Discussion in 'Python' started by bmearns, Sep 14, 2006.

  1. bmearns

    bmearns Guest

    Is it possible to specify which port to use as the outbound port on a
    connection? I have the IP address and port number for the computer I'm
    trying to connect to (not listening for), but it's expecting my
    connection on a certain port.

    Specifically, I'm trying to write an FTP host, and I'm trying to
    implement the PORT command. From everything I've read, the client
    supplies the IP address and port number for where I'm supposed to
    connect to send it data (like a LISTing), and it's expecting me to
    connect over port 20. If anyone is familiar with FTP and can tell me
    whether this is true or not, whether I really need to go out on port
    20, I'd appreciate it, as well.

    Thanks.
     
    bmearns, Sep 14, 2006
    #1
    1. Advertising

  2. "bmearns" wrote:

    > Specifically, I'm trying to write an FTP host, and I'm trying to
    > implement the PORT command. From everything I've read, the client
    > supplies the IP address and port number for where I'm supposed to
    > connect to send it data (like a LISTing), and it's expecting me to
    > connect over port 20. If anyone is familiar with FTP and can tell me
    > whether this is true or not, whether I really need to go out on port
    > 20, I'd appreciate it, as well.


    PORT means that the client is asking the server to connect to the given
    IP/port combination; see:

    http://cr.yp.to/ftp/retr.html

    the port number used by the server for this connection is irrelevant.

    </F>
     
    Fredrik Lundh, Sep 14, 2006
    #2
    1. Advertising

  3. bmearns schrieb:
    > Is it possible to specify which port to use as the outbound port on a
    > connection? I have the IP address and port number for the computer I'm
    > trying to connect to (not listening for), but it's expecting my
    > connection on a certain port.
    >
    > Specifically, I'm trying to write an FTP host, and I'm trying to
    > implement the PORT command. From everything I've read, the client
    > supplies the IP address and port number for where I'm supposed to
    > connect to send it data (like a LISTing), and it's expecting me to
    > connect over port 20. If anyone is familiar with FTP and can tell me
    > whether this is true or not, whether I really need to go out on port
    > 20, I'd appreciate it, as well.


    AFAIK you neither can't do that nor need it. The PORT commands purpose
    is to tell where the server can connect to - but the client makes no
    assumptions over the source port of that connection. Let alone NAT and
    other things could come into your way.

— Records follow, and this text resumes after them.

{"formula": "Ag1 Al1 Mo2 O8", "sg": "P-3m1", "case": "fixed ScAgMo2O8 cell", "xc": "HSE06", "calculated minimum direct band gap [eV]": 4.922}
{"formula": "Cu1 Fe3", "sg": "Pmm2", "xc": "r2SCAN+rVV10", "cell volume per atom [Å^3/atom]": 12}
{"formula": "KTaO3", "sg": "Pm-3m", "case": "-1% biaxial strain in the (110) plane", "measured": "unstrained KTaO3 (perovskite, Pm-3m): density = 6.97 g/cm³", "xc": "HSE06", "theoretical density [g cm⁻³]": 7.113, "avg. NN distance r_NN [Å]": 2.144, "shortest Ta–X distance (X in the first shell) [Å]": 1.974, "longest Ta bond length in the first coordination shell [Å]": 1.991, "strain component in the direction normal to (110) [%]": 0.659}
{"formula": "Al3 Rh5", "sg": "Cmmm", "xc": "r2SCAN", "longest Al bond length in the first coordination shell [Å]": 3.205}
{"formula": "Bi1 Ge1 Sc1 Te4", "case": "2D sheet", "xc": "r2SCAN", "harmonic average of the effective mass of holes over crystal directions [m_0]": 0.422}
{"formula": "Hg1 Pb2 Sn3 Te6", "sg": "C2/m", "xc": "PET-MAD-S 1.6 (machine-learned potential)", "formation energy from the elements [eV per atom]": -0.3}
{"formula": "Mo1 Ta2 W4", "sg": "R-3m", "xc": "EAM (force field)", "cell volume per atom [Å^3/atom]": 16}
{"formula": "ZrV2SiC4", "sg": "P3m1", "xc": "MACE-MPA-0 (machine-learned potential)", "cell volume per atom [Å^3/atom]": 12}
{"formula": "C5 Si3 Ti2", "sg": "I-4m2", "xc": "HSE06", "calculated energy gap [eV]": 1.0}
{"formula": "Al1 H1 Rb1 Sb1", "sg": "P63mc", "xc": "revTPSS", "cell volume per atom [Å^3/atom]": 28}
{"formula": "vacancy-ordered double perovskite rubidium hexachloroplatinate", "case": "(001) biaxial strain, ε = -0.5%", "measured": "unstrained Rb2PtCl6 (cubic, Fm-3m): density = 3.94 g/cm³ (291 K)", "xc": "r2SCAN", "theoretical density [g cm⁻³]": 3.881, "avg. NN distance r_NN [Å]": 2.598, "shortest Pt–X distance (X in the first shell) [Å]": 2.335, "longest Pt bond length in the first coordination shell [Å]": 2.336, "strain component in the direction normal to (001) [%]": 0.444}
{"formula": "C4H7BrINS2", "sg": "Cc", "xc": "rVV10", "lowest optical-branch frequency at the BZ center (negative for an imaginary mode) [cm-1]": 35.44}
{"formula": "Ruddlesden–Popper Sr3Ti2O7", "case": "(110) biaxial strain, ε = -3%", "measured": "unstrained Sr3Ti2O7 (I4/mmm): volume = 12.92 Å³/atom (diffraction)", "xc": "PET-OMat-S+D3(BJ) (machine-learned potential)", "cell volume per atom [Å^3/atom]": 12}
{"formula": "In1 Li1 Ni1 Zr1", "sg": "P4222", "xc": "MACE-MPA-0 (machine-learned potential)", "v_t (polycrystal) [km s⁻¹]": 2.367, "elastic-constant Debye temperature T_D [K]": 306.5}
{"formula": "Na2BaBe2F8", "sg": "R-3m", "xc": "HSE06+BSE", "lowest direct exciton binding energy [eV]": 1.634, "lowest dipole-allowed exciton energy [eV]": 7.511, "index of refraction n at a wavelength of 589 nm accounting for electron-hole attraction": 1.473}
{"formula": "SnS", "sg": "P63mc", "case": "at 1.5 GPa", "xc": "MS1", "enthalpy difference with respect to the B1 phase [meV per atom]": 162.7}
{"formula": "Cu1 Lu1 S1 Se1", "sg": "C2/m", "xc": "r2SCAN", "cell volume per atom [Å^3/atom]": 21}
{"formula": "ordered Sb2Se0.5Te2.5", "sg": "Imm2", "xc": "PET-MAD-S 1.6 (machine-learned potential)", "cell volume per atom [Å^3/atom]": 31}
{"formula": "BaMgSeSO8", "sg": "R3", "case": "at 7.5 GPa", "xc": "DD-RSH-CAM", "calculated minimum direct band gap [eV]": 9.405}
{"formula": "Cl2 F6 Fe1", "sg": "R-3", "case": "at 4.5 GPa", "xc": "r2SCAN+D3(BJ)", "ΔV/V_0 [%]": -12.77}
{"formula": "orthorhombic barium disilicide", "case": "(100) biaxial strain, ε = +2.4%", "measured": "BaSi2 (Pnma): smallest direct gap = 1.39 eV (film, 500 nm, 295 K, direct absorption edge from photocurrent spectrum)", "xc": "r2SCANh", "calculated minimum direct band gap [eV]": 1.493}
{"formula": "In8 La2 Rh1", "sg": "P4/mmm", "xc": "r2SCAN+rVV10", "calculated energy gap [eV]": 0.0}
{"formula": "Pd2 Rh3", "sg": "R-3m", "xc": "SevenNet-l3i5 (machine-learned potential)", "lowest optical-branch frequency at the BZ center (negative for an imaginary mode) [cm-1]": 60.22}
{"formula": "Cu2 Pb1 S4 Zn1", "sg": "P-42m", "xc": "PET-OMAD-S (machine-learned potential)", "remark": "without LO-TO splitting", "maximum zone-center phonon frequency (no LO-TO splitting) [cm-1]": 296}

    If firewalls are a problem, use PASV.

    Diez
     
    Diez B. Roggisch, Sep 14, 2006
    #3
  4. bmearns

    billie Guest

    bmearns wrote

    > Is it possible to specify which port to use as the outbound port on a
    > connection? I have the IP address and port number for the computer I'm
    > trying to connect to (not listening for), but it's expecting my
    > connection on a certain port.
    >
    > Specifically, I'm trying to write an FTP host, and I'm trying to
    > implement the PORT command. From everything I've read, the client
    > supplies the IP address and port number for where I'm supposed to
    > connect to send it data (like a LISTing), and it's expecting me to
    > connect over port 20. If anyone is familiar with FTP and can tell me
    > whether this is true or not, whether I really need to go out on port
    > 20, I'd appreciate it, as well.
    >
    > Thanks.


    This isn't correct.
    If you send a PORT command you're telling server to establish a
    connection with you, not the contrary. In this case, even if you are an
    FTP client, you temporary ACCEPT an outbound connection from the FTP
    server.
    The right format of a FTP PORT command is:

    PORT x,x,x,x,y,z

    ....where x(s) represents your IP address in dotted form and (x * y) the
    TCP port you bind.
    For further informations you can check RFC959 or take a look at ftplib
    in standard module library. Also in twisted you can find a lot of
    useful code in the module protocols.ftp.
     
    billie, Sep 14, 2006
    #4
  5. bmearns

    billie Guest

    > The right format of a FTP PORT command is:
    >
    > PORT x,x,x,x,y,z
    >
    > ...where x(s) represents your IP address in dotted form and (x * y) the
    > TCP port you bind.


    Sorry, I wanted to say: (y * z)
     
    billie, Sep 14, 2006
    #5
  6. bmearns

    bmearns Guest

    Thanks for all the responses. I understood what the PORT command was
    for, but I've been seeing alot of doc online that only mentions going
    outbound on port 20 for data connections, so I thought maybe that was
    my problem.

    Sorry if this is the wrong spot to follow up on this not-so-much-python
    matter. Does anyone know of an appropriate news group?
    I'm trying to get through a router and Norton Internet security, using
    my homebrewed python FTP server and Internet Explorer as my client
    (I've also tried microsoft's FTP command line client). I'm able to go
    back and forth on the command socket, no problem, but after the client
    issues a PORT, I try to connect to it, and time out. I'm becoming
    increasingly convinced that it's a firewall/router issue because if I
    connect to my server as localhost, instead of my outside IP address, I
    can connect fine.

    I've tried disabling Internet security, but that doesn't help. I
    suspect the problem is port forwarding from the router, but I don't
    know what the port numbers will be, so how can I set up forwarding?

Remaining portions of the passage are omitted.